Whitehall mandarins will eventually move to 2 Marsham Street on the site of the former offices of the Department of the Environment. The three tower blocks currently on the site will be demolished as soon as possible.
The offices will be financed by a public private partnership deal that will last for around 29 years.
Home secretary David Blunkett revealed in a written answer on Wednesday that he has signed a contract with Annes Gate Property (AGP) for the complex which will contain both the Home Office and the Prison Service.
The deal, which has taken almost six years to conclude, will leave free Home Office's current base at the Basil Spence-designed tower in Queen Anne's Gate for the Lord Chancellor's department to take over.
The new seven-storey glass and steel construction will include bullet and bomb-proof glass and will be built by the French construction firm Bouygues. It will also contain some affordable housing and retail development.
It will comprise of three linked buildings and the lower ground floor, which will benefit from natural light will include a restaurant, library and sport and recreation facilities.
The building, designed by leading British architect Sir Terry Farrell, will be finished by Spring 2005.
Farrell is enjoying a renaissance in the UK and is seen as one of the leading lights in building design alongside Sir Richard Rogers, Lord Foster and Nicholas Grimshaw.
Major designs have included Kowloon station in Hong Kong, New Seoul airport, the new Charing Cross station and The Deep aquarium in Hull which opened to critical acclaim last week.

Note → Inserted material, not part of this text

guessing one value for all (rev-vdW-DF2 was 50% off, and misses). The worst was four times too high, in a perfect layer that left its fragments no free site, and 3 more layers gave no value. The 10 chances that a precursor reacts at a collision were 4.2 decades off, too high in 8, which misses, and is no better than guessing one value for all (rev-vdW-DF2 was 4.0 decades off, too high in 8, and misses). About half of those references are our estimates from the dose that saturates a face, whereas the calculation is for its best site. The 12 chances that H₂ or CH₄ reacts at a collision with a metal were 1.6 decades off, too high in 12, which passes (rev-vdW-DF2 was 1.0 decades off, too high in 10, and passes). The 43 full layers' densities were 27% off, which misses. On metals the outcome was right for 42 of 43 molecules that react on heating, and 18 of 27 that leave whole, which misses. Another 5 of its slowest cases hadn't ended. No rate was checked for a precursor of Mo, Ru or Hf, on a native oxide, or for any precursor on a layer. These are calculated steps on ideal slabs, and no forecast of whether or where a film grows, even where the methods agree. A rule that we built on such steps called 22 of 50 published cases of selective deposition rightly (44%), where always saying “no selectivity” gets 25."], "members": [{"member": "AlN(0001), with NH₂ on three in four of the top Al atoms and NH₃ on the rest", "note": "D3's coefficients for Mo switch near these structures, by a step of about 0.15 eV for each such atom, so HSE06-D3(BJ)'s values are less sure.", "r²SCAN+rVV10": -0.67, "rev-vdW-DF2": -0.57, "optB88-vdW": -0.85, "HSE06-D3(BJ)": -0.7}, {"member": "Cu₂O(100) with 5.6 bridging OH per nm² (a model of copper's native oxide)", "r²SCAN+rVV10": -1.12, "rev-vdW-DF2": -0.88, "optB88-vdW": -1.16, "HSE06-D3(BJ)": -1.25}, {"member": "Si(100)-(2×1), with one H on each dimer atom", "note": "In r²SCAN+rVV10 the bound molecule closes the slab's gap, so part of an electron has probably moved between them, and the binding may depend more than usual on the cell and the functional. D3's coefficients for Mo switch near these structures, by a step of about 0.11 eV for each such atom, so HSE06-D3(BJ)'s values are less sure. Our H-terminated Si(100) is taken to keep all its H, but a dimer's loss of H₂ costs only 2.2 eV on average in r²SCAN+rVV10. So a hot face has some bare dimers, whose reactions are left out, and can outweigh those that are given.", "r²SCAN+rVV10": -0.73, "rev-vdW-DF2": -0.71, "optB88-vdW": -0.93, "HSE06-D3(BJ)": -0.85}, {"member": "TiN(111), with a full layer of O in the places of the next N, and H on one O in three", "note": "The search for poses also met a reacted state (Mo(NMe₂)₄ → MoC₈H₂₄N₄(H₃)*, with what it took from the face in brackets) at about -2.2 eV in r²SCAN+rVV10, below the bound molecule and every product on the surface that is given. No path to it is given, so the molecule may be held more firmly than these values and rates suggest. Our oxidised TiN ends in a closed, ordered layer, in which each O is bonded to three Ti, with no terminal OH or open Ti. In r²SCAN+rVV10 at 250 °C, eight inhibitors reacted 3 to 26 decades more slowly on it than on our amorphous TiO₂, so a real, disordered oxide on TiN may be far more reactive.", "r²SCAN+rVV10": -1.16, "rev-vdW-DF2": -1.02, "optB88-vdW": -1.32}, {"member": "amorphous Al₂O₃ with 7.2 OH per nm²", "note": "The search for poses also met a reacted state (Mo(NMe₂)₄ → MoC₈H₂₄N₄(H)*, with what it took from the face in brackets) at about -1.7 eV in r²SCAN+rVV10, below the bound molecule and every product on the surface that is given. No path to it is given, so the molecule may be held more firmly than these values and rates suggest. D3's coefficients for Mo switch near these structures, by a step of about 0.12 eV for each such atom, so HSE06-D3(BJ)'s values are less sure.", "r²SCAN+rVV10": -1.5, "rev-vdW-DF2": -1.16, "optB88-vdW": -1.55, "HSE06-D3(BJ)": -1.42, "ωB97M-V": -1.65}, {"member": "amorphous HfO₂ with 6.7 OH per nm²", "note": "D3's coefficients for Mo switch near these structures, by a step of about 0.11 eV for each such atom, so HSE06-D3(BJ)'s values are less sure.", "r²SCAN+rVV10": -1.51, "rev-vdW-DF2": -0.99, "optB88-vdW": -1.37, "HSE06-D3(BJ)": -1.39, "ωB97M-V": -1.67}, {"member": "amorphous MoO₃ with 4.1 OH per nm² (a model of molybdenum's native oxide)", "note": "D3's coefficients for Mo switch near these structures, by a step of about 0.18 eV for each such atom, so HSE06-D3(BJ)'s values are less sure.", "r²SCAN+rVV10": -3.56, "rev-vdW-DF2": -3.16, "optB88-vdW": -3.62, "HSE06-D3(BJ)": -3.05}, {"member": "amorphous SiO₂ with 4.1 OH per nm²", "r²SCAN+rVV10": -1.38, "rev-vdW-DF2": -1.27, "optB88-vdW": -1.58, "HSE06-D3(BJ)": -1.42, "ωB97M-V": -1.3}, {"member": "amorphous Si₃N₄ with 4.3 NH₂ and 4.3 NH per nm²", "note": "D3's coefficients for Mo switch near these structures, by a step of about 0.11 eV for each such atom, so HSE06-D3(BJ)'s values are less sure.", "r²SCAN+rVV10": -0.83, "rev-vdW-DF2": -0.71, "optB88-vdW": -1.03, "HSE06-D3(BJ)": -0.99, "ωB97M-V": -0.95}, {"member": "amorphous Ta₂O₅ with 4.7 OH per nm²", "note": "D3's coefficients for Mo switch near these structures, by a step of about 0.12 eV for each such atom, so HSE06-D3(BJ)'s values are less sure.", "r²SCAN+rVV10": -1.83, "rev-vdW-DF2": -1.38, "optB88-vdW": -1.78, "HSE06-D3(BJ)": -1.53, "ωB97M-V": -1.73}, {"member": "amorphous TiO₂ with 4.1 OH per nm²", "note": "In r²SCAN+rVV10 both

He hit the headlines last year for creating a radical makeover of Buckingham Palace which involved tearing down the front façade and gates.
Farrell also came out in support of Prince Charles' views on architecture which are anti-modernist.
He is no stranger to working with high security government buildings; he designed MI6's headquarters at Vauxhall Cross, London which was immortalised in the James Bond film Tomorrow Never Dies.
Farrell did not have to work hard to improve the current crumbling concrete towers which were are know as either "the three ugly sisters" or the "Marsham Street toast rack".
Beneath the current building is part of Whitehall's nuclear bunker complex built for the Cold War where senior government officials would have been evacuated in the event of a Soviet attack.
John Gieve, permanent secretary at the Home Office, said the building would offer a long-term solution to the department's long-term accommodation needs.
"Modern office accommodation will help us do our business better. In partnership with the private sector, the project to create new offices at Marsham Street will give much better value for money than any of the alternatives open to us. With the early demolition of the present Marsham Street tower blocks, the project will also remove a blot on the London landscape," he said.